I am not speaking metaphorically here. I mean there's nothing there. One possible excuse is that it rained. A lot. Also, I don't really understand how to work the camera, which is an old-fashioned SLR, pricey and thus imbued with many mechanical frills and possibilities, all of which are capable of shifting the final image just that much further wrong.
All the emptiness! Looking at our pictures, I feel like a priest taking confession from a series of French intellectuals.
In the few pictures that contain at least some information, you have a cap of washed-out grey sky with dark silhouettes of looming shapes beneath. So far our re-experiencing our trip photographically is the opposite of what usually happens. Usually you sit down you look at your pictures you think, "I really did not appreciate what I was seeing at the time. Thank you, Mr. Kodak." Vacation pictures at their best (if that is not a contradiction in terms) are a crutch, you see, a supplement or a footnote. But in the case of our photos this time, our pictures are a kind of homoeopathy, which (as I hardly need to remind you) suggests the tiniest and most infinitesimal amount of something -- the essence of badness -- triggers something very good.
The very absence of content in our pictures is a stimulant to memory. This is what I mean. I push the button on the slide projector. On the wall there is Nothing except a black looming something with a kind of crenellation at the top.
"Russian Orthodox church in Stockholm?" I say.
"Probably the stave church in Norway," my wife replies. "Unless it's that girl on a bike we saw in Copenhagen."
"If so, she seems to be making an obscene gesture," I say.
"I think it's the U.S. Embassy in Helsinki," my wife says.
"In which case that's you making the obscene gesture," I say. (True story. Only place in Helsinki we saw cops.)
Each picture, each terrible picture, encourages us to re-experience the entire trip, sharpening memory, drawing it out of us, providing a Rorschach that teases out of us details we had forgotten.
This won't do for the slide show, though. Through indirections we may be finding directions out as we reexperience our trip through the series of missed opportunities that our photographs represent. But I want to have a slide show! I want to bring a small circle of friends into the warmth of our living room and, well, show off. If you have a handful of nice images -- as few as 60, I would say -- and you imbed them in a sprightly narrative in which every architectural marvel is juxtaposed with some embarrassing anecdote involving food or currency exchange, I think your friends forgive you. And perhaps they learn a little something?
Did you know that "bjorn" is Swedish for bear? See that brown splotch there next to what looks like a sock? That's a bear, or, as the Swedes would say:
A bjorn.
Repeat it as if this were a Monty Python sketch.
A bjorn.
Personally, I always like going to people's slide shows. We have some friends who are talented amateur photographers. Some of them go interesting places, and I like a bit of a travelogue. It's a big world, you know. And at a slide show, usually there are drinks and food, sometimes a buffet even because the wise host for a slide show understands exactly who is doing whom the favor and adjusts the catering accordingly.
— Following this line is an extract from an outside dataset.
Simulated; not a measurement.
{"formula": "BaSi6N8", "space_group": "Imm2", "property": "phonon spectrum", "method": {"name": "harmonic phonons by finite displacements in r²SCAN", "program": "The DFT code for the forces and phonopy 4.13 for the interpolation, with our own scripts for the force constants and sums", "known_error": "In our tests of r²SCAN on insulators without moments, the highest optical frequency at Γ, without any longitudinal shift, was typically 1.3% from the measured one (91 crystals) and the entropy at 298 K 1.2% (62), with nine in ten within about 6 and 4%, but one soft polar mode was 30% too low."}, "notes": ["The force constants are from frozen waves at 10 distinct wavevectors, on a superlattice that is at least 15 Å across.", "The LO–TO splitting is from Born charges and ε∞ found by perturbation theory with r²SCAN.", "The optical frequencies at Γ are without the shift of the longitudinal modes.", "The sums over the modes are given whether or not the crystal survives to each temperature, and leave out anharmonicity and thermal expansion.", "An instability between the calculated wavevectors could be missed, as could a weak one to a uniform strain.", "The Debye temperature is that of a Debye spectrum with the same mean frequency, and can lie far from the usual one, which rests on the sound waves.", "The dispersion's lines are in the reciprocal axes of the conventional cell, and run from Γ up to the wave that doubles the primitive cell. A point with * is interpolated, which is least sure for the lowest branches, and can make a real mode imaginary. At ζ = 0 the longitudinal modes have their shift for that direction.", "Wavevectors q are in the reciprocal axes of the conventional cell. After ≡ comes the shortest equivalent one.", "The remaining notes are on the crystal's structure and ground state.", "The gap in r²SCAN is typically 20 to 30% too narrow, by our tests."], "values": {"has_imaginary_modes": false, "highest_frequency_cm-1": 1191, "optical_frequencies_at_gamma_cm-1": [94, 99, 104, 239, 284, 285, 300, 317, 331, 332, 335, 365, 390, 407, 418, 438, 452, 463, 485, 491, 519, 587, 590, 626, 627, 666, 711, 780, 810, 831, 834, 852, 855, 869, 903, 909, 934, 942, 945, 950, 1105, 1138], "highest_longitudinal_frequency_at_gamma_cm-1": 1191, "frequencies_at_zone_boundary_cm-1": {"q = (1/2, 1/2, 0)": [74, 78, 103, 147, 160, 204, 205, 207, 232, 265, 270, 312, 346, 370, 386, 394, 409, 421, 428, 458, 467, 487, 494, 560, 584, 591, 606, 645, 649, 752, 754, 816, 832, 841, 849, 876, 886, 908, 908, 914, 945, 985, 993, 1137, 1152], "q = (0, 0, 1) ≡ (0, 1, 0)": [77, 84, 92, 93, 146, 221, 223, 240, 252, 275, 279, 298, 320, 321, 376, 402, 428, 439, 454, 467, 478, 488, 516, 526, 529, 605, 607, 623, 672, 747, 783, 821, 837, 838, 840, 852, 863, 877, 918, 921, 931, 1007, 1034, 1091, 1175], "q = (1/2, 0, 1/2)": [82, 85, 89, 205, 212, 235, 236, 259, 262, 270, 294, 319, 322, 331, 348, 365, 388, 397, 417, 439, 474, 487, 523, 538, 542, 576, 612, 668, 671, 754, 777, 828, 836, 842, 852, 866, 866, 895, 936, 942, 971, 988, 992, 1113, 1125], "q = (0, 1/2, 1/2)": [83, 83, 93, 154, 195, 217, 232, 250, 272, 286, 304, 332, 335, 343, 352, 378, 389, 411, 413, 439, 441, 467, 504, 548, 581, 600, 621, 643, 646, 755, 781, 834, 836, 844, 848, 860, 863, 900, 934, 945, 970, 984, 986, 1108, 1135]}, "dispersion_cm-1": {"(ζ, 0, 0)": {"ζ = 0": [0, 0, 0, 94, 104, 117, 239, 284, 285, 300, 317, 332, 335, 354, 365, 390, 407, 418, 438, 452, 463, 485, 498, 519, 587, 590, 626, 627, 666, 720, 780, 810, 831, 834, 855, 869, 903, 909, 934, 941, 945, 950, 1038, 1105, 1138], "ζ = 1/2*": [74, 82, 93, 131, 151, 188, 198, 229, 233, 269, 314, 315, 341, 364, 369, 381, 424, 437, 441, 447, 467, 481, 487, 536, 592, 598, 601, 646, 647, 752, 764, 812, 834, 835, 857, 861, 895, 903, 911, 919, 937, 995, 1027, 1097, 1158], "ζ = 1": [77, 84, 92, 93, 146, 221, 223, 240, 252, 275, 279, 298, 320, 321, 376, 402, 428, 439, 454, 467, 478, 488, 516, 526, 529, 605, 607, 623, 672, 747, 783, 821, 837, 838, 840, 852, 863, 877, 918, 921, 931, 1007, 1034, 1091, 1175]}, "(0, ζ, 0)": {"ζ = 0": [0, 0, 0, 94, 99, 119, 239, 284, 285, 300, 323, 331, 332, 335, 365, 390, 412, 418, 438, 452, 483, 485, 491, 519, 587, 621, 626, 627, 669, 711, 780, 830, 831, 834, 852, 855, 869, 904, 909, 942, 945, 950, 985, 1138, 1191], "ζ = 1/2*": [67, 72, 96, 111, 113, 193, 210, 237, 266, 273, 292, 305, 308, 362, 392, 401, 421, 429, 447, 459, 468, 486, 513, 519, 578, 602, 613, 626, 670, 727, 778, 826, 833, 845, 847, 854, 860, 895, 913, 925, 935, 979, 1011, 1119, 1183], "ζ = 1": [77, 84, 92, 93, 146, 221, 223, 240, 252, 275, 279, 298, 320, 321, 376, 402, 428, 439, 454, 467, 478, 488, 516, 526, 529, 605, 607, 623, 672, 747, 783, 821, 837, 838, 840, 852, 863, 877, 918, 921, 931, 1007, 1034, 1091, 1175]}, "(0, 0, ζ)": {"ζ = 0": [0, 0, 0, 99, 104, 109, 246, 284, 285, 303, 317, 331, 332, 335, 365, 390, 407, 418, 443, 463, 467, 486, 491, 519, 590, 602, 627, 627, 666, 711, 782, 810, 831, 852, 855, 868, 903, 909, 934, 942, 944, 950, 1014, 1105, 1138], "ζ = 1/2*": [84, 85, 90, 189, 194, 214, 236, 248, 287, 295, 309, 313, 317, 338, 341, 377, 380, 410, 421, 440, 449, 456, 536, 544, 560, 610, 615, 635, 652, 756, 783, 831, 839, 843, 850, 862, 862, 896, 937, 943, 971, 988, 988, 1108, 1130], "ζ = 1": [77, 84, 92, 93, 146, 221, 223, 240, 252, 275, 279, 298, 320, 321, 376, 402, 428, 439, 454, 467, 478, 488, 516, 526, 529, 605, 607, 623, 672, 747, 783, 821, 837, 838, 840, 852, 863, 877, 918, 921, 931, 1007, 1034, 1091, 1175]}}, "density_of_states": {"bin_width_cm-1": 100, "percent_of_modes": [7, 5, 13, 12, 14, 7, 7, 4, 15, 11, 2, 4]}, "mean_frequency_cm-1": 559, "mean_frequency_by_element_cm-1": {"Ba": 89, "Si": 523, "N": 645}, "debye_temperature_of_the_mean_frequency_K": 1072, "widest_gap_cm-1": 53, "branch_groups": [{"branches": 29, "range_cm-1": [0, 679], "kinetic_energy_percent": {"Si": 48, "N": 41, "Ba": 10}}, {"branches": 2, "range_cm-1": [711, 784], "kinetic_energy_percent": {"Si": 58, "N": 42}}, {"branches": 12, "range_cm-1": [810, 1038], "kinetic_energy_percent": {"N": 80, "Si": 20}}, {"branches": 2, "range_cm-1": [1091, 1191], "kinetic_energy_percent": {"N": 80, "Si": 20}}], "zero_point_energy_meV_per_atom": 103.9, "vibrational_free_energy_meV_per_atom": {"50 K": 104, "100 K": 103, "200 K": 98, "298 K": 88, "600 K": 29, "1000 K": -99}, "vibrational_entropy_J_per_K_mol_atoms": {"50 K": 0.7, "100 K": 2.5, "200 K": 7.3, "298 K": 12.2, "600 K": 24.8, "1000 K": 36.2}, "isochoric_heat_capacity_J_per_K_mol_atoms": {"50 K": 1.5, "100 K": 4.3, "200 K": 10.0, "298 K": 14.5, "600 K": 21.0, "1000 K": 23.3}, "isochoric_specific_heat_at_298_K_J_per_g_K": 0.519, "mean_on_site_force_constant_N_per_m": {"Ba": 76, "Si": 549, "N": 417}, "rms_displacement_along_one_axis_at_298_K_Å": {"Ba": 0.086, "Si": 0.053, "N": 0.067}, "rms_displacement_along_one_axis_at_0_K_Å": {"Ba": 0.038, "Si": 0.039, "N": 0.051}, "rms_displacement_by_axis_at_298_K_Å": {"Ba": {"a": 0.086, "b": 0.084, "c": 0.089}, "Si": {"a": 0.053, "b": 0.055, "c": 0.051}, "N": {"a": 0.066, "b": 0.07, "c": 0.064}}}, "structure": {"cell": {"a": 7.938, "b": 9.356, "c": 4.841}, "sites": [["Ba", "2a", 0, 0, 0], ["Si", "4d", 0, 0.3715, 0.4835], ["Si", "8e", 0.2011, 0.3392, 0.9884], ["N", "4c", 0.2154, 0, 0.5445], ["N", "4d", 0, 0.3176, 0.1386], ["N", "8e", 0.1794, 0.2982, 0.6371]], "relaxed_in": "r²SCAN", "starting_structure": "a calculated one from the Materials Project"}, "ground_state": {"method": "r²SCAN", "program": "dft", "energy_above_hull_meV_per_atom": 0, "magnetic_order": "none"}, "notes_on_the_results": {"notes": ["The zone's boundary is listed only where a wave doubles the cell. The softest mode there has 98% of its kinetic energy on Ba, and moves the atoms mostly along c. Ba moves furthest."]}, "run_times": {"this_property": ["r²SCAN single point, 27 runs (15 atoms, 96 k-points): 18 to 26 s each on 4 vCPUs, summing to 9.6 min.", "r²SCAN single point, 196 runs: from 7 s (30 atoms, 48 k-points) to 44 s (90 atoms, 16 k-points) on 16 vCPUs, summing to 55 min.", "r²SCAN DFPT permittivity and Born charges with their ground state (15 atoms, 45 k-points, further k-points of its own for the field's response): 8 s on 16 vCPUs (AMD EPYC).", "phonopy, phonon spectrum and thermal properties from given force constants (15 atoms): 12 s on 4 vCPUs (Intel Xeon).", "phonopy, phonon density of states from given force constants (15 atoms): 5 s on 4 vCPUs (Intel Xeon).", "phonopy, phonon dispersion from given force constants (15 atoms): 2 s on 4 vCPUs (Intel Xeon).", "Together these used 15 vCPU-hours."]}}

Our friend Jefferson says I am living in a dream world. He says people despise slide shows. He's never been to a decent one or known anyone -- other than us, and he thinks we are lying -- who enjoys that devil's brew of botched photos and incoherent narrative.
I think he is saying that finally a slide show is a power trip (and he doesn't mean a Power Point trip) in which the conventions of acquaintanceship demand an acquiescence to illusions of competence when it comes to picture taking and storytelling.
And I say: Okay. I can live with that.
Consider this your invitation to Eyes Wide Shut: A Long Evening's Journey into the Scandinavian Night with the Robertson Family.
Details to follow. You can run, but you can't hide.